Below are 2 pictures someone sent me showing baseball bat tree damage. You can see the tree is not far from the house in the first picture.

As others noted, your later post about new concrete cracks provide more proof it could be from the tree. In the pictures below, one of the exterior walls tried to move outwards at the bottom due to the tree. The wall did kick out at the base. This is not a slab house, but if it was and had the wall been anchor bolted better, I could easily see it causing a tension crack in a slab. The crack could be close to the wall or far away. Depends on the slab stresses. To me the slab is a brittle component since I will bet that any WWF is against the ground.
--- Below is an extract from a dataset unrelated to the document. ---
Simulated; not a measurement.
{"material": "bilayer Nb₂Te₆I", "family": "van der Waals bilayers", "design": {"layer": "Nb2Te6I"}, "joint": "bilayer Nb₂Te₆I", "method": "Two layers in vacuum, at 0 K, with their atoms and lattice relaxed in r²SCAN+rVV10 (PAW, 500 eV, and 700 eV for the lattice). They are also pressed up to 1.2 Å closer and relaxed again, and the lower minimum is kept. Stiffnesses are those between the layers' centres of mass, with each plane of atoms free to move as a whole, and that for shear is the mean of two directions. The parted layers keep the joint's lattice. Where a crystal has two unlike gaps that alternate, only one is calculated. Band gaps are found on a k-mesh, where any spin–orbit shift is r²SCAN's, and any shift to HSE06 is interpolated from a mesh that may be coarser. Energies and forces have no spin–orbit coupling or dipole correction. No other stacking, magnetic order or charge-density wave is sought.", "check_against_measurements": {"summary": "Against the shear modes of few-layer graphene, hBN and 18 stacks of chalcogenides, measured by Raman scattering or pump and probe, the mean shear stiffness was 38% off in a change between two of them, and it met the check's bar only without Bi₂Te₃ (Zhao et al., 2014), which had been set aside beforehand. It was too low in every case, and by 26 to 62% in the tellurides, among them MnBi₂Te₄ (Bartram et al., 2022), the only magnet or ternary, and one crystal's softer direction was threefold off (Froehlicher et al., 2017). Against breathing modes the normal stiffness was too low in 17 of 20 crystals, and most of its error is from Bi₂Te₃ and MnBi₂Te₄, whose measurements others contradict. The gap was 0.15 Å wider on average than 26 bulk crystals' (Crystallography Open Database), or 0.08 Å without the four whose outermost atoms are pnictogens. The work of separation missed its bar, and at 0.19 J/m² off in a change did no better than predicting none.", "properties": {"shear stiffness": {"bar": "met", "least_change_taken_as_resolved": "40%"}, "normal stiffness": {"bar": "missed, with an error in a change of 76% on all 20 crystals, against a bar of 28%, and 104% for predicting no change", "least_change_taken_as_resolved": "80%"}, "gap between the layers": {"bar": "missed, with an error in a change of 0.33 Å, against a bar of 0.15, and 0.64 for predicting no change", "least_change_taken_as_resolved": "0.35 Å"}}, "failed": {"work of separation": "an error in a change of 0.19 J/m², against a bar of 0.10 and 0.19 for predicting no change"}}, "start": "The layers began as they lie in a library's structure of the crystal, in space group 14, which a learned potential had relaxed. Their gap began at 1.90 Å. Once relaxed, they were pressed 1.2 Å closer and relaxed again, which led to the same energy, within 0.002 J/m².", "spins": "The calculation has no spin polarisation.", "k_mesh": [7, 6], "values": {"normal_stiffness_GPa_per_nm": 45.3, "breathing_mode_per_cm": 24.2, "breathing_mode_share_of_rigid_motion": 0.99, "shear_stiffness_GPa_per_nm": 15.2, "shear_modes_per_cm": [11.9, 15.8], "gap_between_outermost_nuclei_angstrom": 1.623, "nearest_atoms": "Te–Te", "nearest_distance_angstrom": 3.74, "work_of_separation_J_per_m2": 0.309, "rigid_pull_angstrom_and_J_per_m2": [[-0.3635, 0.0452], [-0.1835, 0.0098], [-0.0035, 0.0], [0.1765, 0.0066], [0.3565, 0.0231], [0.5365, 0.045], [0.7165, 0.0692], [0.8965, 0.0938], [1.0765, 0.1174]], "one_layer_as_it_lies_in_the_joint": {"method": "HSE06 plus r²SCAN's spin–orbit shift", "band_gap_eV": 1.18}, "bilayer": {"method": "r²SCAN+rVV10, as HSE06 gave no result, plus r²SCAN's spin–orbit shift", "band_gap_eV": 0.77}}, "structure_before_relaxing": {"lattice_angstrom": [[9.4287, 0.0, 0.0], [-5.7302, 9.0809, 0.0], [0.0, 0.0, 27.0]], "symbols": ["Nb", "Te", "Te", "Te", "Te", "Nb", "Te", "Te", "Nb", "Te", "Te", "I", "I", "Nb", "Te", "Te", "Te", "Te", "Nb", "Te", "Te", "Nb", "Te", "Nb", "Te", "Te", "Te", "Te", "Te", "I", "Te", "Nb", "I", "Te", "Te", "Te"], "positions_angstrom": [[-4.572, 7.907, 9.837], [1.384, 1.468, 8.758], [0.533, 0.255, 12.217], [2.314, 7.613, 11.147], [3.166, 8.826, 7.688], [-2.164, 5.725, 9.628], [4.499, 5.376, 8.542], [5.681, 5.875, 11.89], [8.27, 1.174, 10.069], [-1.799, 8.28, 10.857], [-3.021, 7.029, 7.355], [3.094, 3.212, 11.019], [0.605, 5.869, 8.887], [5.862, 3.356, 10.278], [-0.8, 3.705, 11.363], [-1.982, 3.206, 8.016], [5.497, 0.801, 9.048], [6.72, 2.051, 12.551], [0.691, 5.714, 16.931], [2.382, 4.795, 14.783], [0.465, 3.072, 15.853], [-1.717, 7.896, 16.722], [1.316, 4.285, 19.312], [3.008, 3.367, 17.163], [1.049, 8.246, 15.637], [-0.86, 6.592, 14.449], [3.233, 6.008, 18.242], [-0.133, 7.747, 18.984], [-2.082, 5.341, 17.952], [8.184, 1.328, 18.113], [2.65, 0.835, 18.458], [5.416, 1.185, 17.372], [-4.486, 7.752, 15.981], [3.831, 1.334, 15.11], [4.558, 2.489, 19.645], [5.781, 3.74, 16.143]], "layer": [0, 0, 0, 0, 0, 0, 0, 0, 0, 0, 0, 0, 0, 0, 0, 0, 0, 0, 1, 1, 1, 1, 1, 1, 1, 1, 1, 1, 1, 1, 1, 1, 1, 1, 1, 1]}, "structure": {"lattice_angstrom": [[9.2641, 0.0348, 0.0], [-5.5967, 8.9017, 0.0], [0.0, 0.0, 27.0]], "symbols": ["Nb", "Te", "Te", "Te", "Te", "Nb", "Te", "Te", "Nb", "Te", "Te", "I", "I", "Nb", "Te", "Te", "Te", "Te", "Nb", "Te", "Te", "Nb", "Te", "Nb", "Te", "Te", "Te", "Te", "Te", "I", "Te", "Nb", "I", "Te", "Te", "Te"], "positions_angstrom": [[-4.447, 7.755, 9.974], [1.374, 1.471, 8.896], [0.499, 0.244, 12.349], [2.287, 7.457, 11.27], [3.155, 8.699, 7.823], [-2.086, 5.617, 9.775], [4.41, 5.269, 8.679], [5.588, 5.75, 12.027], [8.118, 1.178, 10.197], [-1.699, 8.14, 11.005], [-2.95, 6.894, 7.529], [2.999, 3.136, 11.218], [0.665, 5.808, 8.892], [5.754, 3.309, 10.44], [-0.727, 3.661, 11.498], [-1.922, 3.178, 8.191], [5.371, 0.82, 9.162], [6.616, 2.044, 12.69], [0.688, 5.611, 16.807], [2.333, 4.712, 14.654], [0.453, 2.989, 15.734], [-1.676, 7.742, 16.564], [1.321, 4.231, 19.18], [2.984, 3.322, 17.03], [1.107, 8.13, 15.506], [-0.814, 6.477, 14.313], [3.208, 5.94, 18.107], [-0.089, 7.646, 18.813], [-2.059, 5.253, 17.842], [8.095, 1.374, 18.111], [2.576, 0.8, 18.325], [5.345, 1.184, 17.228], [-4.431, 7.569, 15.785], [3.754, 1.282, 14.976], [4.48, 2.461, 19.475], [5.731, 3.707, 15.999]], "layer": [0, 0, 0, 0, 0, 0, 0, 0, 0, 0, 0, 0, 0, 0, 0, 0, 0, 0, 1, 1, 1, 1, 1, 1, 1, 1, 1, 1, 1, 1, 1, 1, 1, 1, 1, 1]}, "run_times": ["r²SCAN+rVV10 relaxation of the lattice in the DFT code, 2 runs (36 atoms): 1,566 to 2,205 s each on 16 vCPUs (AMD EPYC).", "r²SCAN+rVV10 relaxation, 3 runs (18 to 36 atoms): 169 to 665 s each on 16 vCPUs (AMD EPYC, Intel Xeon).", "r²SCAN+rVV10 single points, 28 runs (36 atoms): 317 to 1,138 s each on 16 vCPUs (AMD EPYC, Intel Xeon).", "r²SCAN+rVV10 band edges, 4 runs (18 to 36 atoms): 91 to 227 s each on 16 vCPUs (AMD EPYC, Intel Xeon).", "r²SCAN spin–orbit band edges, 2 runs (18 to 36 atoms): 194 to 1,029 s each on 60 vCPUs (AMD EPYC).", "HSE06 band edges (18 atoms): 1,968 s on 16 vCPUs (Intel Xeon).", "a step, with no result as it stopped with an error, 2 runs: 29 to 33 s each on 16 vCPUs (AMD EPYC, Intel Xeon)."]}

Brittle components that are about to fail tend to look just like brittle components in good condition.


I20G07_101_pmk7ai.jpg


I20G07_8_tovqnl.jpg
 
It's a very hard problem. At the top is that it's an energy dissipation problem - how much kinetic energy was available in the mass of the tree and then where did it all go?

To move the foundation one needs a good understanding of how much energy would be required to displace the ground under/around it as well as to fracture it.
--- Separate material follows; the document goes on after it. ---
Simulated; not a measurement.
{"formula": "ScMgZr2", "space_group": "Pmm2", "property": "relaxed structure and formation energy", "method": {"name": "r²SCAN", "program": "dft", "known_error": "On alloys and other crystals with few anions or none in our tests, it missed measured formation enthalpies by 0.05 eV per atom and volumes by 1.5% on average. Its competing phases and elements may have used any of our builds. Put on one zero, their energies agreed within 0.13 meV per atom in nine of ten, but about one magnetic run in fifty ended in another state."}, "notes": ["A learned potential took the relaxation's first steps, and DFT finished it. No distortion of lower symmetry was looked for, except any that an order of spins or orbitals brings, so the crystal may be unstable against one.", "The hull is built from a list of measured and predicted phases of these elements, in the same method. Most of those were relaxed by a learned potential and then loosely by DFT, which in a few left the potential's cell as it was.", "In our tests the cohesive energies of 22 transition metals missed by 0.4 eV per atom on average, and a compound carries its elements' errors in proportion.", "The states at the Fermi level are averaged over about 0.1 eV.", "A label such as Zr1 counts that element's sites, in the structure's order.", "The formation energy is relative to hcp Sc (ferromagnetic in r²SCAN, unlike the real metal; the moments lower that metal by about 40 meV per Sc atom), hcp Mg and ω-Zr (lower in r²SCAN than its usual form).", "Our list of phases has no other structure of this formula, so none was compared."], "structure": {"cell": {"a": 3.24, "b": 4.419, "c": 6.537}, "sites": [["Sc", "1a", 0, 0, 0], ["Mg", "1d", 0.5, 0.5, 0.2582], ["Zr", "1a", 0, 0, 0.5236], ["Zr", "1d", 0.5, 0.5, 0.7448]], "relaxed_in": "r²SCAN", "before_relaxation": {"source": "a calculated one from the Alexandria database", "space_group": "Pmm2", "cell": {"a": 3.233, "b": 4.404, "c": 6.53}, "sites": [["Sc", "1a", 0, 0, 0], ["Mg", "1d", 0.5, 0.5, 0.2583], ["Zr", "1a", 0, 0, 0.5218], ["Zr", "1d", 0.5, 0.5, 0.7488]]}}, "values": {"formation_energy_eV_per_atom": 0.041, "energy_above_hull_meV_per_atom": 78, "cohesive_energy_eV_per_atom": 4.24, "band_gap_eV": 0.0, "states_at_fermi_level_per_eV_per_atom": 0.79, "unenhanced_sommerfeld_coefficient_mJ_per_K2_per_mol_of_atoms": 1.86, "density_g_per_cm3": 4.47, "volume_Å3_per_atom": 23.4, "magnetic_order": "none", "dimensions_of_bonding": 3, "is_polar": true, "nearest_neighbours_Å": {"Zr–Zr": 3.1, "Sc–Zr": 3.11, "Mg–Zr": 3.18}, "neighbours": {"Sc": "6 Zr (1 at 3.11, 4 at 3.21 and 1 at 3.42 Å), 4 Mg at 3.22 Å and 2 Sc at 3.24 Å [cuboctahedron]", "Mg": "6 Zr (1 at 3.18, 4 at 3.24 and 1 at 3.36 Å), 4 Sc at 3.22 Å and 2 Mg at 3.24 Å [cuboctahedron]", "Zr1": "6 Zr (4 at 3.10 and 2 at 3.24 Å), 2 Sc at 3.11 and 3.42 Å and 4 Mg at 3.24 Å [cuboctahedron]", "Zr2": "6 Zr (4 at 3.10 and 2 at 3.24 Å), 2 Mg at 3.18 and 3.36 Å and 4 Sc at 3.21 Å [cuboctahedron]"}, "lowest_mixture_of_other_formulas": [{"formula": "ScZr8", "space_group": "P6/mmm", "share_of_atoms": 0.391, "formation_energy_eV_per_atom": -0.02, "structure_is_by_analogy": true}, {"formula": "ScMg2Zr", "space_group": "P4mm", "share_of_atoms": 0.391, "formation_energy_eV_per_atom": -0.057, "structure_is_from": "Alexandria"}, {"formula": "Sc2MgZr", "space_group": "P4/mmm", "share_of_atoms": 0.217, "formation_energy_eV_per_atom": -0.032, "structure_is_from": "OQMD"}], "energy_above_that_mixture_meV_per_atom": 78}, "notes_on_the_results": {"notes": ["No lower state came from starting with parallel or opposed spins."]}, "run_times": {"relaxation_and_ground_state": ["The learned potential PET-MAD, first guess at the structure, which DFT may not use (4 atoms): 10 s on 4 vCPUs (AMD EPYC).", "r²SCAN single point, 18 runs: from 9 s (4 atoms, 320 k-points, light settings) to 65 s (4 atoms, 108 k-points, spin-polarised) on 4 vCPUs (Intel Xeon), summing to 8.6 min.", "r²SCAN relaxation (4 atoms, 384 k-points, 6 steps): 24 s on 4 vCPUs (Intel Xeon).", "r²SCAN relaxation (4 atoms, 2,310 k-points, 5 steps): 11 s on 16 vCPUs (AMD EPYC).", "r²SCAN single point with band energies (4 atoms, 480 k-points, bands at 390 k-points): 22 s on 4 vCPUs (Intel Xeon).", "Together these used 41 vCPU-minutes."]}}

Sight unseen it's tough to decide. A google search for trees falling on houses show many with considerable above-ground structure damage, but it doesn't usually seem to distort all the way to the basement/foundation, but there is this one - which looks to have had enough energy to essentially cut the house in two. If the slab on that home isn't fractured I'd be surprised. Another extreme case: but it doesn't look to have damaged the underlying masonry.
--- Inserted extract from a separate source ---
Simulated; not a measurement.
{"formula": "Cs2Mo3O(PO4)(P2O7)2", "space_group": "P2_1/m", "property": "magnetic ground state among collinear orders", "method": {"name": "r²SCAN+U (U = 2.7 eV on Mo)", "program": "dft", "known_error": "On oxides and halides with a U in our tests, it told rightly whether a magnet has a net moment or is an antiferromagnet in 158 of 184, missed measured ordered moments by 0.3 μB on average, and gave an order to 10 of 11 that really have none. Its competing phases and elements may have used any of our builds. Put on one zero, their energies agreed within 0.13 meV per atom in nine of ten, but about one magnetic run in fifty ended in another state."}, "notes": ["The moments are spins alone, and a site's is that within a sphere whose radius is about 0.4 of its atom's shortest bond. That holds only a third to three quarters of a 4d or 5d ion's spin.", "A label such as Mo1 counts that element's sites, in the structure's order.", "The gap in r²SCAN+U may be too narrow, but a U on Mo or W can also open a gap in a crystal that is really a metal."], "caution": "Some of these results are doubtful; see the notes after them.", "structure": {"cell": {"a": 6.503, "b": 14.585, "c": 9.788, "beta": 105.45}, "sites": [["Cs", "2a", 0, 0, 0], ["Cs", "2e", 0.0474, 0.25, 0.3643], ["Mo", "2e", 0.3745, 0.25, 0.0335], ["Mo", "4f", 0.2818, 0.6266, 0.3569], ["P", "2e", 0.8331, 0.25, 0.9466], ["P", "4f", 0.2661, 0.1017, 0.7349], ["P", "4f", 0.4917, 0.5663, 0.7101], ["O", "2e", 0.06, 0.25, 0.0429], ["O", "2e", 0.6964, 0.25, 0.051], ["O", "2e", 0.7362, 0.25, 0.605], ["O", "4f", 0.0328, 0.0957, 0.6519], ["O", "4f", 0.2096, 0.6629, 0.1465], ["O", "4f", 0.2991, 0.1492, 0.8745], ["O", "4f", 0.3176, 0.0073, 0.3005], ["O", "4f", 0.3454, 0.5023, 0.7805], ["O", "4f", 0.3485, 0.5928, 0.567], ["O", "4f", 0.3955, 0.1363, 0.6359], ["O", "4f", 0.4341, 0.1459, 0.1934]], "relaxed_in": "r²SCAN+U (U = 2.7 eV on Mo)", "starting_structure": "a calculated one from the Materials Project"}, "values": {"magnetic_order": "antiferromagnetic", "kind_of_order_is_decided_in_this_method": true, "net_moment_μB_per_formula_unit": 0.0, "site_moments_μB": {"Mo1": [1.7, -1.7], "Mo2": [1.05, -1.05], "O3": [0.3, -0.3], "O5": [0.03, -0.03]}, "list_of_orders": [{"order": "the ground state's order (spins opposed in none of the Mo2–Mo2 pairs at 3.60 Å, none at 5.03 Å, half of the Mo1–Mo2 pairs at 5.23 Å and none at 6.06 Å)", "energy_meV_per_magnetic_atom": -2.1}, {"order": "spins opposed in none of the Mo2–Mo2 pairs at 3.60 Å, none at 5.03 Å, all of the Mo1–Mo2 pairs at 5.23 Å and none at 6.06 Å", "energy_meV_per_magnetic_atom": -1.7}, {"order": "spins opposed in none of the Mo2–Mo2 pairs at 3.60 Å, all at 5.03 Å, half of the Mo1–Mo2 pairs at 5.23 Å and none at 6.06 Å", "energy_meV_per_magnetic_atom": -0.7}, {"order": "parallel spins", "energy_meV_per_magnetic_atom": 0}, {"order": "spins opposed in all of the Mo2–Mo2 pairs at 3.60 Å, all at 5.03 Å, half of the Mo1–Mo2 pairs at 5.23 Å and half at 6.06 Å", "energy_meV_per_magnetic_atom": 96}]}, "ground_state": {"method": "r²SCAN+U", "program": "dft", "energy_above_hull_meV_per_atom": 6}, "notes_on_the_results": {"notes": ["By their coarse meshes of k-points, the list's energies can be several meV off.", "Spins are parallel out to 5.03 Å, and opposed in half of the Mo1–Mo2 pairs at 5.23 Å and in none at 6.06 Å. The spins form (100) layers 2.1 to 4.1 Å apart, two up and two down. The pairs that O bridges at over 140° are Mo–O–Mo at 3.60 Å (154°), all parallel.", "This is the lowest state found from 25 collinear starts. The list's distances and energies, per Mo, are from rougher runs with fewer k-points, on the structure relaxed from parallel spins. With the full k-points, and relaxed only where that promised a gain, this state lies 2.1 meV per Mo below parallel spins. Relaxing this order promised next to no gain, so its structure is the one to which the parallel start relaxed. The list leaves out further states, from −0.6 up.", "The electrons with a U may settle in several states, and this is the lowest that a search found in this cell."]}}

The reasonable thing is a 50/50 split on the foundation work as neither side can possibly provide sufficient analysis based on gathered data from the time of the event to clearly demonstrate cause/lack of cause. It is unreasonable to expect that the home owner was counting on a tree falling to get the foundation paid for, but it's possible the tree falling exposed some otherwise concealed unexpected damage, say from settlement or washout, but that would not be considered normal maintenance.

However, reasonable is often tossed out when dealing with insurance. Example: if all your possessions are destroyed by heavy rain falling after wind blows the roof off, insurance companies have argued their liability is limited to replacing the roof and that the rest is flood damage on the grounds that water entering the house is flooding. Or, in the case put forward by Louis Rossmann, who had an amount of retail stock damaged by water filling his basement from a firefighting effort on a neighboring structure - yeah, that was classified as flood damage and not claimable.
 
Some really good stuff here, and a lot of it. Let me take some time to digest and I will try to address all of it.